REQUIRED WORK -> According to the opinion piece on judicial restraint in India, how large a fine was imposed on the activist from Chhattisgarh?

TEXT SECTION ->
=== Section Start ===

Opinion | There is need for more judicial restraint in India

The Supreme Court is chipping away at its own legacy with arbitrary orders that take away fundamental rights of individuals, without due process.

July 22, 2022 / 17:12 IST
Representative image.

One of the questions raised during the Contempt of Court proceedings against lawyer Prashant Bhushan in the Supreme Court was whether the court could be both the initiator of proceedings and the final arbiter of justice in that very same case. The argument is that a Right of appeal is an absolute right of any convict, because no court is beyond mistakes.

However, often Supreme Court decisions condemn a citizen at the very first instance without possibility of any redress.

Take the recent case of Teesta Setalvad, and two officers of the Gujarat police force. In its judgment finding that no further probe was required into the role of the then Chief Minister, Narendra Modi, in the 2002 Gujarat riots, the court also said that those who pursued the case all the way to the Supreme Court were abusing the process of law, and that these people needed to be ‘in the dock’.

Undoubtedly, if somebody has abused the process of court, they should be made to answer for it. However, this judgment essentially takes away their right to protest their innocence. Remember, the Supreme Court was not hearing arguments on whether the case against Modi was motivated, and therefore the petitioners did not have the chance to put their defense before the court.

The trio, of whom one was already in jail, was promptly arrested. With such a scathing observation by the top court, almost in the form of a directive, it is unlikely courts will feel inclined to grant bail. More recently, the same bench imposed a fine of Rs 5 lakhs on an activist from Chhattisgarh who sought a probe into the alleged torture and extra-judicial killings by security forces in 2009; and directed an investigation into the motivations behind the complaint. One morning, a person is a mere petitioner before the court seeking accountability from the State (rightly or wrongly, but it is still a fundamental right); by afternoon, they have become the accused.

In Bhushan’s case, he was punished for tweeting about what he felt was inappropriate conduct on the part of the then Chief Justice of India. Unlike the usual procedure of obtaining approval of the Attorney General of India, in Bhushan’s case, the court commenced proceedings on its own motion (or suo motu, as it is called).

=== Section End ===

DATA SHOWN ->
=== Section Start ===

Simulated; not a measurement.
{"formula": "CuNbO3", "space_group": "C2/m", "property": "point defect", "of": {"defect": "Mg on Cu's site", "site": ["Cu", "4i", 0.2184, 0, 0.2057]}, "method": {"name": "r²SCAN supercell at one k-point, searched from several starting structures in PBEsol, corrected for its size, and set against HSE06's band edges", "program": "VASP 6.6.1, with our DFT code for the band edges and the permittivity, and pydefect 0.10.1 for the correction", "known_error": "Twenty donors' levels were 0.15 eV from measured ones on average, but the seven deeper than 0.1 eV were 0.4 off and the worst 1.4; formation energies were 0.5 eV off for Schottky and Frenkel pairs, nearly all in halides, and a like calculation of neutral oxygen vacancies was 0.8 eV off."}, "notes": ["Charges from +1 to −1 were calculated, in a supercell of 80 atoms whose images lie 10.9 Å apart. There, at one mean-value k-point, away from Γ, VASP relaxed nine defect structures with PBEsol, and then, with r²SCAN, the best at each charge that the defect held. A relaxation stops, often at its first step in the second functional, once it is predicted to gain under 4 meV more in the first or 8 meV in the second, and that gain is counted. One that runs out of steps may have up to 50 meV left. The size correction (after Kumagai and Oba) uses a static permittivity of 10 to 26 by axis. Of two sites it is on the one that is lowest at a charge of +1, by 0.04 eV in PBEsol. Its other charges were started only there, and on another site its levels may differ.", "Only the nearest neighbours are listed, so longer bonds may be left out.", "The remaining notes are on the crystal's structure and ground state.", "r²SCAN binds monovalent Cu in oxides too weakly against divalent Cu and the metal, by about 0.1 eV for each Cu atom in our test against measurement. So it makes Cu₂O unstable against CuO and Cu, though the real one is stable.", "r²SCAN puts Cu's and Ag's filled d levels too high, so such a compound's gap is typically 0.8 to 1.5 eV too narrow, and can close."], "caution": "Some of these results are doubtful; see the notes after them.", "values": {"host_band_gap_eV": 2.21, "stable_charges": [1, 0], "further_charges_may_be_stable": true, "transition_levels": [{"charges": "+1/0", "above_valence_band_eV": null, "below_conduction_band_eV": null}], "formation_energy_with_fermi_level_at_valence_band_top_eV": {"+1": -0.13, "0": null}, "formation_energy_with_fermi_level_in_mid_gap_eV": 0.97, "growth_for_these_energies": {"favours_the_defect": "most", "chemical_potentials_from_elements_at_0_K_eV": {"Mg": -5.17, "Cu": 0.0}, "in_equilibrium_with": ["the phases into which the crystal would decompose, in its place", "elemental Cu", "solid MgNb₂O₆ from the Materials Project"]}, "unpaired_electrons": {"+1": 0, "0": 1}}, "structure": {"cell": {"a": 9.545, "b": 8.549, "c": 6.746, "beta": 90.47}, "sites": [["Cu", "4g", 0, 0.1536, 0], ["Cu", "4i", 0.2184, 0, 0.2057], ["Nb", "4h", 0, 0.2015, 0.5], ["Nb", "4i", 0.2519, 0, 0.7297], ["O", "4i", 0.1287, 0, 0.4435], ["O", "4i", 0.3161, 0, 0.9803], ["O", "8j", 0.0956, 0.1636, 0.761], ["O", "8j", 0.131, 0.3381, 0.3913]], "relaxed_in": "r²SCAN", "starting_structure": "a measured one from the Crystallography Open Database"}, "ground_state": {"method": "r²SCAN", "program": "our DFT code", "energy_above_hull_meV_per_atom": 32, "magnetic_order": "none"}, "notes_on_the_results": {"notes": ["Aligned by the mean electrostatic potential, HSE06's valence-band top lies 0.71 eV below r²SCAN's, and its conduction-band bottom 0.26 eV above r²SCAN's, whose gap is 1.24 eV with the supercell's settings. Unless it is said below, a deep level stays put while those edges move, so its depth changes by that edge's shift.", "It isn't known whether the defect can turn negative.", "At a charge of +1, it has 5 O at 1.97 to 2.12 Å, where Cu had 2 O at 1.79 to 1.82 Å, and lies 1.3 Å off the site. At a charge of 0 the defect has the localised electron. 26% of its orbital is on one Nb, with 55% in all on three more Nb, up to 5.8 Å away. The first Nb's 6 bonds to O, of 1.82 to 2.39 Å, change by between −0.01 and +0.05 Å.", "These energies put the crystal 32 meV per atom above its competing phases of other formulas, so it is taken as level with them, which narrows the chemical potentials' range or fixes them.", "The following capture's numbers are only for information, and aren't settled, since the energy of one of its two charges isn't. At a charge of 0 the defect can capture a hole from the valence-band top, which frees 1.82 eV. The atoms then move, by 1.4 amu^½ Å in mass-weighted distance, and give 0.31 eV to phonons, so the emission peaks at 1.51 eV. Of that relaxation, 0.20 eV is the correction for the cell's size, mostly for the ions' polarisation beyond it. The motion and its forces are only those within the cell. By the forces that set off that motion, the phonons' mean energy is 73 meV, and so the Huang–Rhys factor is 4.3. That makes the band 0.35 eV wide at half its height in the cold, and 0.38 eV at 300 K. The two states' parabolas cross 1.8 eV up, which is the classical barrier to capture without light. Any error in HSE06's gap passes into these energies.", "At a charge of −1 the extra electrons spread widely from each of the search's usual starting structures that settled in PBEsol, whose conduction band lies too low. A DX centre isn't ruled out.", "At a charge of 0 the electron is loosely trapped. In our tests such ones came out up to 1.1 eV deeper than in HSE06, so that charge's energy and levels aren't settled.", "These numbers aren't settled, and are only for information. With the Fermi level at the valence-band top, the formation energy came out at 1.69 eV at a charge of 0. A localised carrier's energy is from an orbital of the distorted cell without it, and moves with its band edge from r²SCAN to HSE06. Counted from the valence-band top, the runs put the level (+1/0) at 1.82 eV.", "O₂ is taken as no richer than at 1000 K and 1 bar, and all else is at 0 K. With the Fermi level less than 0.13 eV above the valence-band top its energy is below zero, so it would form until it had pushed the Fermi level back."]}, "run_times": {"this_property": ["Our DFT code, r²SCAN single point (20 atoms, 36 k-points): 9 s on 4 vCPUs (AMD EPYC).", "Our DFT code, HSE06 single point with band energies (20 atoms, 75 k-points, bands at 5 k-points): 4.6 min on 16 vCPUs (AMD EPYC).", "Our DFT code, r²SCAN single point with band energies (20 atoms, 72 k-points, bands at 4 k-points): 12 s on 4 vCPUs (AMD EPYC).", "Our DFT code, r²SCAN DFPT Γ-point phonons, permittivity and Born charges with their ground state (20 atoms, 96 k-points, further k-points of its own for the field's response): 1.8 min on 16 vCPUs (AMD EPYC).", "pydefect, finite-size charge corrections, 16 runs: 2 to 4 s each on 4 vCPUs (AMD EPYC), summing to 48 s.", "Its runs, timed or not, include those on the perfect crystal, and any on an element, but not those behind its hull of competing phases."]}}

=== Section End ===
=== Section Start ===

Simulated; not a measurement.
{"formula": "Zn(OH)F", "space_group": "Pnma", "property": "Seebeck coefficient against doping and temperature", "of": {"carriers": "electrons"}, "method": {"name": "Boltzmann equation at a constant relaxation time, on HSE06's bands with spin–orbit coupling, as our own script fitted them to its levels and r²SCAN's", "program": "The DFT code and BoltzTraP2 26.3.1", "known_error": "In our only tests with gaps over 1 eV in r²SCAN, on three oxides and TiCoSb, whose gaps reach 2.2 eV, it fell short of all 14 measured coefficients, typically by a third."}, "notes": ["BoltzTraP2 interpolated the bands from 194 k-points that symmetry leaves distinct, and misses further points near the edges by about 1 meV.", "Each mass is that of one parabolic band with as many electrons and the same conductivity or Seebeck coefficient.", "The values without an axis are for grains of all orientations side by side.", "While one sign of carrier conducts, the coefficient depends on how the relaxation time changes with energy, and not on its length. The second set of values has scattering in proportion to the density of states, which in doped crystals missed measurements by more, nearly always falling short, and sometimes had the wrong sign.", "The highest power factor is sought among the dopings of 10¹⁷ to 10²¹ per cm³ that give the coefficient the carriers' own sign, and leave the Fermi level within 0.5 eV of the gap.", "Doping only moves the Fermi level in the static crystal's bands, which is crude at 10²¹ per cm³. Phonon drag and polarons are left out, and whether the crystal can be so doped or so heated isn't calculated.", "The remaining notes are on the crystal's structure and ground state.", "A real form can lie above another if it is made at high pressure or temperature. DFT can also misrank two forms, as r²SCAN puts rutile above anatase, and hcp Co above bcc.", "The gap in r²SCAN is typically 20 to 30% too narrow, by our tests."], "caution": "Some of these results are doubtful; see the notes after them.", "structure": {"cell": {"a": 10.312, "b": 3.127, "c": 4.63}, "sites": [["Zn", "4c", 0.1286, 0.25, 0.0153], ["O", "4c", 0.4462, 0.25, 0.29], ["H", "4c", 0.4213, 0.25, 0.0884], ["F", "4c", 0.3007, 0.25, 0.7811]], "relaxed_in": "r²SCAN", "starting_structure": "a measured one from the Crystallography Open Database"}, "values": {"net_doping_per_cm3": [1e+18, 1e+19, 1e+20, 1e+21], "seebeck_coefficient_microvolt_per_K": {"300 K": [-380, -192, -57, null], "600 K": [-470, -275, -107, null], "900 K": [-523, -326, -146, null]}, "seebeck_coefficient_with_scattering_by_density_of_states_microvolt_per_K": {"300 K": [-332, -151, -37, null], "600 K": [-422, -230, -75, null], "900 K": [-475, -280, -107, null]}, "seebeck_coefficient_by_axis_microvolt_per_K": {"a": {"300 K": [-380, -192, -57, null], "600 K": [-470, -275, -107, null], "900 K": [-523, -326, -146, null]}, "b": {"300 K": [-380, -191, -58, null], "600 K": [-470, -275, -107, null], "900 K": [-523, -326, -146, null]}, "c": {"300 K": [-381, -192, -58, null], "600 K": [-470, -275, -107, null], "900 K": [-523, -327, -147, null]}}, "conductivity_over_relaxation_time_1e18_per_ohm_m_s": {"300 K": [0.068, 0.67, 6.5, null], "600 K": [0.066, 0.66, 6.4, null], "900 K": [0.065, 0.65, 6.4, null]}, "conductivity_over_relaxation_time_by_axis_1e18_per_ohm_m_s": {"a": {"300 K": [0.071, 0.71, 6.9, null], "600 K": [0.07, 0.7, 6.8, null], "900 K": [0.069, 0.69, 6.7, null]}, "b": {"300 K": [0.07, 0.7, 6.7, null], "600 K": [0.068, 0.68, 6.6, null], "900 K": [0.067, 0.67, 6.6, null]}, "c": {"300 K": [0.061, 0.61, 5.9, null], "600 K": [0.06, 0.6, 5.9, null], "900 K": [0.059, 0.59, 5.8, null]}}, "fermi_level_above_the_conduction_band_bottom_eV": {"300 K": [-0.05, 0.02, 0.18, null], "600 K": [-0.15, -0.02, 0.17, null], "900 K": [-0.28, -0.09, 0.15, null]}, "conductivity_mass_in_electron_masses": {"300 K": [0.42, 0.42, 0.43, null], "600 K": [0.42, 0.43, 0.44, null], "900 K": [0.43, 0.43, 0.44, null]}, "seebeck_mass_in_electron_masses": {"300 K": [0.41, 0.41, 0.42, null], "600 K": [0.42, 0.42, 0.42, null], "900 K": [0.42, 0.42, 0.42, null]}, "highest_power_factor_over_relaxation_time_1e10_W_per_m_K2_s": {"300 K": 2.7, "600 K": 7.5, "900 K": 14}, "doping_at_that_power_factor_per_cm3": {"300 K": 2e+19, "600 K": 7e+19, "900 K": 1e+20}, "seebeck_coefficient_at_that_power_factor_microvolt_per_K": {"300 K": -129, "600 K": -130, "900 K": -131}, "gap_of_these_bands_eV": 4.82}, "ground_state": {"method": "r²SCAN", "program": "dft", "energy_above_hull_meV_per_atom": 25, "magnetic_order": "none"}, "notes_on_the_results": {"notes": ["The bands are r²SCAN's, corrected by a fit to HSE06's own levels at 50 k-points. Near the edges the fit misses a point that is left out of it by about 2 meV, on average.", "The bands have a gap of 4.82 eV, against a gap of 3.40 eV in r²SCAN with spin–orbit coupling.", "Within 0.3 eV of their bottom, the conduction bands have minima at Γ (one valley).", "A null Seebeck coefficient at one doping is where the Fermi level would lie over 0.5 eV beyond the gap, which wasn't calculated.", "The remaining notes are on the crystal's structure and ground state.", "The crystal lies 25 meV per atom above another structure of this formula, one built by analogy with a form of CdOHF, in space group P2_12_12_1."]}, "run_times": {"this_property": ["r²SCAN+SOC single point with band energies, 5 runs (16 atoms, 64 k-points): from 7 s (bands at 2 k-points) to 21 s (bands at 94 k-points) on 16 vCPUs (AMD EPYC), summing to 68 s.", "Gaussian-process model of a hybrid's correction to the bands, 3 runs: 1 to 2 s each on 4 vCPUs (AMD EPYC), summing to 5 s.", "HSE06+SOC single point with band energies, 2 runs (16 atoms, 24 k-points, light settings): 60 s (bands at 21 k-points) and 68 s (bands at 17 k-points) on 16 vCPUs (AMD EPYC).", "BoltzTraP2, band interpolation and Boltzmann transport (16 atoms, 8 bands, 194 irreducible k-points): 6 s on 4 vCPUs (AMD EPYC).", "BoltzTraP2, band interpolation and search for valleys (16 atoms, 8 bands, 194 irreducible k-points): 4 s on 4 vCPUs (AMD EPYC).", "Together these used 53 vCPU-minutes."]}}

=== Section End ===

FINISHED EXERCISE -> Rs 5 lakhs